The thing I was agreeing with was that the comment should say that we block the transformation not because we couldn’t fix memset, but because it is not worth it given we would need to split the memset later. That was how I read the profitability part, though I guess Philip was more into what you understood :).

Cheers,
Q.

> 
> -Andrea
> 
> Thanks,
> -Quentin
> 
> >
> > Philip
> >
> > On 10/09/2015 03:53 AM, Andrea Di Biagio via llvm-commits wrote:
> >> Author: adibiagio
> >> Date: Fri Oct  9 05:53:41 2015
> >> New Revision: 249820
> >>
> >> URL: http://llvm.org/viewvc/llvm-project?rev=249820&view=rev <http://llvm.org/viewvc/llvm-project?rev=249820&view=rev>
> >> Log:
> >> [MemCpyOpt] Fix wrong merging adjacent nontemporal stores into memset calls.
> >>
> >> Pass MemCpyOpt doesn't check if a store instruction is nontemporal.
> >> As a consequence, adjacent nontemporal stores are always merged into a
> >> memset call.
> >>
> >> Example:
> >>
> >> ;;;
> >> define void @foo(<4 x float>* nocapture %p) {
> >> entry:
> >>   store <4 x float> zeroinitializer, <4 x float>* %p, align 16, !nontemporal !0
> >>   %p1 = getelementptr inbounds <4 x float>, <4 x float>* %dst, i64 1
> >>   store <4 x float> zeroinitializer, <4 x float>* %p1, align 16, !nontemporal !0
> >>   ret void
> >> }
> >>
> >> !0 = !{i32 1}
> >> ;;;
> >>
> >> In this example, the two nontemporal stores are combined to a memset of zero
> >> which does not preserve the nontemporal hint. Later on the backend (tested on a
> >> x86-64 corei7) expands that memset call into a sequence of two normal 16-byte
> >> aligned vector stores.
> >>
> >> opt -memcpyopt example.ll -S -o - | llc -mcpu=corei7 -o -
> >>
> >> Before:
> >>   xorps  %xmm0, %xmm0
> >>   movaps  %xmm0, 16(%rdi)
> >>   movaps  %xmm0, (%rdi)
> >>
> >> With this patch, we no longer merge nontemporal stores into calls to memset.
> >> In this example, llc correctly expands the two stores into two movntps:
> >>   xorps  %xmm0, %xmm0
> >>   movntps %xmm0, 16(%rdi)
> >>   movntps  %xmm0, (%rdi)
> >>
> >> In theory, we could extend the usage of !nontemporal metadata to memcpy/memset
> >> calls.
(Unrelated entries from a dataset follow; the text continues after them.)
HgAg2O2 (space group P4_32_12); r²SCAN; r2SCAN electronic dielectric constant 7.29
ScAsS (space group Pnma); r²SCAN; r2SCAN electronic dielectric constant 14.52
GeSiO4 (space group P3121); r²SCAN; r2SCAN electronic dielectric constant 2.63
Sr6YRh(BO3)6 (space group R-3); r²SCAN; r2SCAN electronic dielectric constant 3.32
Zn2OS (space group I-42d); r²SCAN; r2SCAN electronic dielectric constant 5.16
Y2BaSe4 (space group Pnma); r²SCAN; r2SCAN electronic dielectric constant 6.11
alpha-Hg2MoO4 (space group C2/c); r²SCAN; r2SCAN electronic dielectric constant 6.17
bismuth triazide (space group P-1); r²SCAN; r2SCAN electronic dielectric constant 4.35
AgNaF4 (space group I4/mcm); r²SCAN; r2SCAN electronic dielectric constant 2.73
tin(IV) carbonate (space group Pa-3); r²SCAN; r2SCAN electronic dielectric constant 2.87
SnCu8Ge7O8N8 (space group Cm); r²SCAN; r2SCAN electronic dielectric constant 5.11
beta-zinc diphosphide (space group P2_1/c); r²SCAN; r2SCAN electronic dielectric constant 9.06
TiLa2O5 (space group Cmcm); r²SCAN; r2SCAN electronic dielectric constant 4.19
indium(III) selenide (space group P-3m1); r²SCAN; r2SCAN electronic dielectric constant 8.85; vs experimental value: In2Se3 (phase not stated): electronic permittivity = 9.53
AgSbS (space group Pnma); r²SCAN; r2SCAN electronic dielectric constant 11.07
3R-copper aluminum oxide; r²SCAN; r2SCAN electronic dielectric constant 5.25; vs experimental value: electronic permittivity = 5.1 (single crystal, in the basal plane, fit to refractive-index dispersion from interference fringes)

However a change like that would only have the effect of forcing the
> >> backend to expand !nontemporal memsets back to sequences of store instructions.
> >> A memset library call would not have exactly the same semantic of a builtin
> >> !nontemporal memset call. So, SelectionDAG will have to conservatively expand
> >> it back to a sequence of !nontemporal stores (effectively undoing the merging).
> >>
> >> Differential Revision: http://reviews.llvm.org/D13519 <http://reviews.llvm.org/D13519>
> >>
> >> Added:
> >>     llvm/trunk/test/Transforms/MemCpyOpt/nontemporal.ll
> >> Modified:
> >>     llvm/trunk/lib/Transforms/Scalar/MemCpyOptimizer.cpp
> >>
> >> Modified: llvm/trunk/lib/Transforms/Scalar/MemCpyOptimizer.cpp
> >> URL: http://llvm.org/viewvc/llvm-project/llvm/trunk/lib/Transforms/Scalar/MemCpyOptimizer.cpp?rev=249820&r1=249819&r2=249820&view=diff <http://llvm.org/viewvc/llvm-project/llvm/trunk/lib/Transforms/Scalar/MemCpyOptimizer.cpp?rev=249820&r1=249819&r2=249820&view=diff>
> >> ==============================================================================
> >> --- llvm/trunk/lib/Transforms/Scalar/MemCpyOptimizer.cpp (original)
> >> +++ llvm/trunk/lib/Transforms/Scalar/MemCpyOptimizer.cpp Fri Oct  9 05:53:41 2015
> >> @@ -488,6 +488,16 @@ Instruction *MemCpyOpt::tryMergingIntoMe
> >>    bool MemCpyOpt::processStore(StoreInst *SI, BasicBlock::iterator &BBI) {
> >>    if (!SI->isSimple()) return false;
> >> +
> >> +  // Avoid merging nontemporal stores since the resulting
> >> +  // memcpy/memset would not be able to preserve the nontemporal hint.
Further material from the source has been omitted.